It's not just smartphones, as Microsoft also has a version of its Windows 10 operating system designed for Arm. Unfortunately, Windows 10 on Arm hasn't taken off yet. But with the success of the Apple M1 chip and its tremendous leap in performance over Intel's x86 architecture in lot of cases, reports now suggest that Microsoft too is developing its own Arm-based chips.
Since most Windows apps are designed to work on x86, many developers have yet to optimize their apps for Arm architecture. However, Arm points out that more apps, including the widely used video call client Zoom, are on the cusp of releasing Windows 10 on Arm-ready versions of its software. Just recently, Microsoft teamed up with Qualcomm on a new Arm-based dev kit so that more apps can be developed on Windows 10 for Arm.

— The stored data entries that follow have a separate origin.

Properties predicted by machine learning for real and hypothetical materials:

Compound; Space group; Functional; Remark; Result
Ca2Rh4SnGa3; P-4m2; ML-DFT (r2SCAN); -; ε_2^inter(0.5 eV) 74
Y6CoAs2; P-62m; ML-DFT (r2SCAN); -; product of electrical resistivity ρ and carrier mean free path λ 40.8 ×10⁻¹⁶ Ω m²
La5Ir2Ga5; C2/m; ML-DFT (r2SCAN); -; ε_2^inter(5 eV) 7.67
melt-quenched amorphous In0.83Si0.09Hf0.08O1.585; -; ML-r2SCAN with HSE06's shift; "a learned potential made the glass; this method failed a lab check"; real part of the refractive index at 633 nm 2.053
Ho4CuGa12; Im-3m; ML-DFT (r2SCAN); -; ε_2^inter(3 eV) 16.0
Ba2Ca2BiSbO; I4mm; ML-r2SCAN+rVV10 and r2SCAN; -; longitudinal piezoelectric d constant maximised over direction 5.6 pC/N
ReTeSe; P-1; ML-DFT (r2SCAN); -; atomization energy per atom 4.48 eV per atom
Sr12GdBi7Mo4O36; C2/m; ML-r2SCAN+U; -; magnetization M 0.126 μB per atom
MnAg9Sb2; P4/mmm; ML-DFT (r2SCAN); -; N(E_F) 0.279 per eV per atom
Ni2YSi; P6_3/mmc; ML-DFT (r2SCAN); -; maximum local moment m_max 0.106 Bohr magnetons
Ba16SrLa3Mg2; Cm; ML-DFT (r2SCAN); -; density of states at the Fermi level 0.80 per eV per atom
Y3Ti4Al7Si3; P6_3mc; ML-DFT (r2SCAN); -; stiffness matrix element C13 47 GPa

compound & theory & remark & zero-frequency dielectric constant \\
\hline
amorphous hafnium bismuth oxynitride (Bi/(Hf+Bi) = 0.37, N/(N+O) = 0.35) & ML-r²SCAN & a learned potential made the glass & 26 \\
a-Ta$_{0.49}$Y$_{0.46}$Hf$_{0.05}$O$_{2.02}$ & ML-r²SCAN & a learned potential made the glass & 19 \\
a-Zr$_{0.34}$La$_{0.24}$W$_{0.24}$Ti$_{0.18}$O$_{2.12}$ & ML-r²SCAN & a learned potential made the glass & 20 \\
a-Se$_{0.39}$Te$_{0.32}$Ge$_{0.29}$ & ML-r²SCAN & a learned potential made the glass & 14 \\
amorphous Al49Ta37Hf14 oxide & ML-r²SCAN & a learned potential made the glass & 13 \\
a-Si$_{0.84}$Ga$_{0.11}$Ge$_{0.05}$O$_{1.94}$ & ML-r²SCAN & a learned potential made the glass & 4.2 \\
amorphous aluminum zirconium calcium silicon oxynitride (Zr/(Al+Zr+Ca+Si) = 0.19, Ca/(Al+Zr+Ca+Si) = 0.16, Si/(Al+Zr+Ca+Si) = 0.11, N/(N+O) = 0.4) & ML-r²SCAN & a learned potential made the glass & 13 \\
a-Sn$_{0.66}$Al$_{0.16}$In$_{0.1}$Zn$_{0.08}$O$_{1.79}$ & ML-r²SCAN & a learned potential made the glass & 14 \\
amorphous Zn78Al14Sr6Sn2 oxide & ML-r²SCAN & a learned potential made the glass & 12 \\
amorphous Y70Al11Zr10Hf9 oxynitride with 37% N & ML-r²SCAN & a learned potential made the glass & 21 \\
amorphous Si41Mo41Al18 oxide & ML-r²SCAN & a learned potential made the glass & 6.4 \\
a-Nb$_{0.86}$B$_{0.14}$O$_{2.36}$ & ML-r²SCAN & a learned potential made the glass & 21 \\
a-Si$_{0.53}$B$_{0.3}$W$_{0.17}$O$_{2.02}$ & ML-r²SCAN & a learned potential made the glass & 4.6 \\
a-Hf$_{0.53}$La$_{0.27}$Sc$_{0.2}$O$_{1.77}$ & ML-r²SCAN & a learned potential made the glass & 21 \\
amorphous silicon-boron-nitrogen-hydrogen (20 at.% Si, 30 at.% B, 33 at.% N and 17 at.% H, density 2.636 g/cm³) & ML-r²SCAN & a learned potential made the glass & 10 \\
amorphous Al23As36Ta5Se36 & ML-r²SCAN & a learned potential made the glass & 12 \\
a-Si$_{0.42}$B$_{0.32}$Y$_{0.26}$ (density 2.160 g/cm³) & ML-r²SCAN & a learned potential made the glass & 18 \\
a-In$_{0.31}$W$_{0.31}$Zn$_{0.26}$Ge$_{0.12}$O$_{1.9}$ & ML-r²SCAN & a learned potential made the glass & 13 \\
amorphous silicon aluminum oxynitride (Al/(Si+Al) = 0.4, N/(N+O) = 0.41) & ML-r²SCAN & a learned potential made the glass & 8 \\
amorphous silicon hafnium oxynitride (Hf/(Si+Hf) = 0.15, N/(N+O) = 0.17) & ML-r²SCAN & a learned potential made the glass & 5.9 \\
a-Si$_{0.6}$Zr$_{0.4}$O$_2$ & ML-r²SCAN & a learned potential made the glass & 8 \\
a-Si$_{0.57}$Ge$_{0.37}$B$_{0.06}$O$_{1.97}$ & ML-r²SCAN & a learned potential made the glass & 4.4 \\
a-Nb$_{0.63}$La$_{0.23}$Pb$_{0.14}$O$_{2.06}$ & ML-r²SCAN & a learned potential made the glass & 23 \\
a-Si$_{0.56}$Nb$_{0.18}$Hf$_{0.14}$Zr$_{0.12}$O$_{2.09}$ & ML-r²SCAN & a learned potential made the glass & 8 \\
amorphous silicon lanthanum oxynitride (La/(Si+La) = 0.18, N/(N+O) = 0.36) & ML-r²SCAN & a learned potential made the glass & 9 \\
amorphous Si51Sr29Co20 oxide & ML-r²SCAN & a learned potential made the glass & 8 \\
a-In$_{0.59}$Zn$_{0.32}$Hf$_{0.09}$O$_{1.39}$ & ML-r²SCAN & a learned potential made the glass & 16 \\
a-Zr$_{0.35}$La$_{0.29}$Hf$_{0.2}$Si$_{0.16}$O$_{1.86}$ & ML-r²SCAN & a learned potential made the glass & 20 \\
a-Si$_{0.42}$Ge$_{0.26}$Te$_{0.17}$Se$_{0.15}$ & ML-r²SCAN & a learned potential made the glass & 15 \\
a-Te$_{0.45}$Ga$_{0.28}$W$_{0.21}$Se$_{0.06}$ & ML-r²SCAN & a learned potential made the glass & 17 \\
a-Ge$_{0.4}$Te$_{0.36}$Sn$_{0.24}$ & ML-r²SCAN & a learned potential made the glass & 37 \\
a-Te$_{0.53}$Si$_{0.32}$Se$_{0.15}$ & ML-r²SCAN & a learned potential made the glass & 9 \\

Surrogate-model predictions for possibly hypothetical materials (not first-principles results)

When a N-on-S antisite in Sr(SCN)2 (space group C2/c, no. 15) is calculated with ML-r2SCAN with HSE06 band edges (remark: further charges may be stable), the (0/+1) CTL above the VBM is 0.69 eV. When Pm-3m TlCl(110) on R-3m KLaTe2(10-14) is calculated with ML-r2SCAN+rVV10 with HSE06 band edges, the valence-band edge of TlCl above that of KLaTe2 is -1.35 eV. When the Co-Pt-Sn compound Co2PtSn4 (space group R-3m, no. 166) is calculated with ML-r2SCAN, the predicted band gap is 0.00 eV. When ZrSi on H-terminated diamond(110) is calculated with ML-r2SCAN, the interfacial energy is 1.09 J m-2. When interstitial As in Ga4P3As (space group I-42m, no. 121) (growth conditions most conducive to defect formation) is calculated with ML-r2SCAN+rVV10 with HSE06 band edges (remark: further charges may be stable), the defect formation energy with E_F halfway between the VBM and CBM is 4.01 eV. When a missing O atom in gadolinium aluminum titanium oxide GdAlTiO5 (space group Pbam, no. 55) is calculated with ML-r2SCAN with HSE06 band edges (remark: further charges may be stable), the (−1/0) CTL above the VBM is 4.54 eV. We ran ML-r2SCAN on Ba2RhO3F (space group P4/nmm, no. 129) (remark: without LO-TO splitting) and found that its highest Γ-point phonon frequency is 578 1/cm. When amorphous Ta51Cu27La22 oxide is calculated with ML-r2SCAN with HSE06's shift (remark: a learned potential made the glass; this method failed a lab check), the predicted optical band gap (Tauc) is 4.36 eV.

A fitted model's guesses for materials that may not exist (not simulated directly):

[ML-r²SCAN+rVV10] Ag4SO4Te (P-1, No. 2): estimated energy gap = 0.92 eV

| compound | symmetry | functional | R at λ = 650 nm [%] |
|---|---|---|---|
| Sr6Pd2Ga | Immm | ML-r2SCAN meta-GGA | 58 |
| Ca2MgAu2 | Immm | ML-r2SCAN meta-GGA | 75 |
| Sc2NPt2Cu | Ibam | ML-r2SCAN meta-GGA | 49 |
| LaIr4Zn6 | I-42m | ML-r2SCAN meta-GGA | 57 |
| Ba4LaAl6Ga3 | P1 | ML-r2SCAN meta-GGA | 51 |
| MgIrCuIn | F-43m | ML-r2SCAN meta-GGA | 63 |
| Co2TiSn | P63/mmc | ML-r2SCAN meta-GGA | 54 |
| LiZrZnPd | Pnma | ML-r2SCAN meta-GGA | 55 |
| CaPd6SiAs3 | P-6m2 | ML-r2SCAN meta-GGA | 56 |
| Mg6BPd12Ru3Au9 | P-1 | ML-r2SCAN meta-GGA | 63 |
| Sc6AgO2 | P4/mmm | ML-r2SCAN meta-GGA | 51 |
| BaCo2Al9 | P6/mmm | ML-r2SCAN meta-GGA | 58 |
| Y7Si2SnB2Ir3 | P4/mmm | ML-r2SCAN meta-GGA | 49 |
| Mn3GeS2 | P-3m1 | ML-r2SCAN meta-GGA | 50 |
| Y3Mg3Cu2Ag | P-62m | ML-r2SCAN meta-GGA | 65 |
| Pd5Tl3 | Cmcm | ML-r2SCAN meta-GGA | 63 |
| Zr5Au3B | P63/mcm | ML-r2SCAN meta-GGA | 57 |
| NbHf4Mo5 | P4/mmm | ML-r2SCAN meta-GGA | 57 |
| La3RhAu | Cmcm | ML-r2SCAN meta-GGA | 61 |
| Sc6Co5Cu | Immm | ML-r2SCAN meta-GGA | 46 |
| BeY4S5 | I4/m | ML-r2SCAN meta-GGA | 62 |
| PdAg2Sc6 | Immm | ML-r2SCAN meta-GGA | 57 |
| YPdMg2Ga4 | R-3m | ML-r2SCAN meta-GGA | 61 |
| La6Mg6Ag4BP | R-3m | ML-r2SCAN meta-GGA | 60 |
| Ca4Ag2Ga | R-3m | ML-r2SCAN meta-GGA | 74 |
| Hf3RhNi2 | P-31c | ML-r2SCAN meta-GGA | 50 |
| Ba2Pt2P | C2/m | ML-r²SCAN+rVV10 | 40 |
| Ca2TaP | Cmcm | ML-r2SCAN meta-GGA | 42 |
| Dy2Ti4IrRh3C2 | I4/mmm | ML-r2SCAN meta-GGA | 50 |
| Nb6WBi | I4/mmm | ML-r2SCAN meta-GGA | 60 |
| NaCo7 | Fmmm | ML-r2SCAN meta-GGA | 63 |
| GaPtZn | I4mm | ML-r2SCAN meta-GGA | 64 |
Surrogate-model predictions for real and hypothetical materials (not simulated directly):

Q: What does ML-r2SCAN meta-GGA give for a (310) slab of monoclinic palladium sulfide (Pd2S) (space group No. 15)?
A: The workfunction is 5.29 eV.

Q: What does ML-r2SCAN meta-GGA give for a (101) slab of orthorhombic lanthanum aluminum silicide (La2Al3Si4) (space group No. 64)?
A: The workfunction is 3.78 eV.

Task: estimate the ML-r2SCAN meta-GGA result for a (001) slab of orthorhombic AlZn3Fe3Pd24Se (space group No. 65).
Answer: workfunction 4.86 eV

Q: What does ML-r2SCAN meta-GGA give for the (001) surface of HfNb2Cu (space group P4/nmm)?
A: The workfunction is 4.45 eV.

Q: What does ML-r2SCAN meta-GGA give for a (001) slab of monoclinic Mn3Al8ZnGa3Fe16Cu (space group No. 12)?
A: The workfunction is 4.37 eV.

Task: estimate the ML-r2SCAN meta-GGA result for the (10-11) surface of Rh7Pt2 (space group P-31m).
Answer: workfunction 4.86 eV

Q: What does ML-DFT (PBEsol) give for a (001) slab of tetragonal titanium niobium boride (Ti2NbB4) (space group No. 116)?
A: The workfunction is 3.93 eV.

Q: What does ML-r2SCAN meta-GGA give for a (221) slab of monoclinic intermetallic Zn5Pd3 (space group No. 15)?
A: The workfunction is 4.62 eV.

CaY2ZnGe (I4mm) was studied in ML-r2SCAN, where its estimated Eg equals 0.0 eV.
Neural-network predictions for materials that may not exist.

With ML-DFT (r2SCAN), we obtain for a-ZrO2 covered by crystalline Sc3MoN4 (remark: a learned potential made the glass; this method failed a lab check) an effective work function of 3.62 eV. Calculations on HfMg on amorphous HfO2 with ML-DFT (r2SCAN) (remark: a learned potential made the glass; this method failed a lab check) yield an effective work function of 3.33 eV. With ML-DFT (r2SCAN), we obtain for a-Al2O3 covered by Ru3Bi (remark: a learned potential made the glass; this method failed a lab check) an effective work function of 4.30 eV. With ML-DFT (r2SCAN), we obtain for a-Al2O3 covered by largely disordered CoSc (remark: a learned potential made the glass; this method failed a lab check) an effective work function of 3.39 eV. Calculations on a-Al2O3 covered by HfPd with ML-DFT (r2SCAN) (remark: a learned potential made the glass; this method failed a lab check) yield an effective work function of 3.89 eV. With ML-DFT (r2SCAN), we obtain for a-ZrO2 covered by crystalline WZr (remark: a learned potential made the glass; this method failed a lab check) an effective work function of 3.65 eV. With ML-DFT (r2SCAN), we obtain for a-HfO2 covered by In3Re (remark: a learned potential made the glass; this method failed a lab check) an effective work function of 3.97 eV. With ML-DFT (r2SCAN), we obtain for a-HfO2 covered by Ir3Cd, interfacial oxygen 4.5 nm⁻² (remark: a learned potential made the glass; this method failed a lab check) an effective work function of 5.22 eV.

Arm's new range of IP falls across three tiers, with Cortex X-2 and Mali G710 at the top, focusing on all-out performance. Below that there's Cortex A-710 and Mali G-510, which are aimed at mid-range devices looking to balance power and efficiency. And at the bottom there's the Cortex A-510 and Mali G-310, which are fully focused on using as little power as needed, making it ideal as back-up cores or for running low-power devices like smartwatches and fitness bands.
More power doesn't help protect your devices from cyberattacks though. Fortunately, Arm has a raft of improvements to this end, including a new system called Memory Tagging Extension.
This feature, developed with help from Google, is designed to prevent bugs that can lead to major security breaches. It’s the same with Secure EL2, another new feature. It locks secured apps away from the rest of the apps installed on a device to keep them safe from attack. However, it adds the ability to separate each of these secured apps from one other too. That should mean if a hacker were to gain access to one app, they won’t automatically have access to others.
Aside from the performance and security of these chips, the third key pillar of Arm's new IP is the Armv9 architecture. It's friendlier for developers, making writing and maintaining code easier so they can focus on optimization.
Early 2022 is when we should see the first set of these new Arm-based devices hit the market. More information is likely to come towards the end of this year.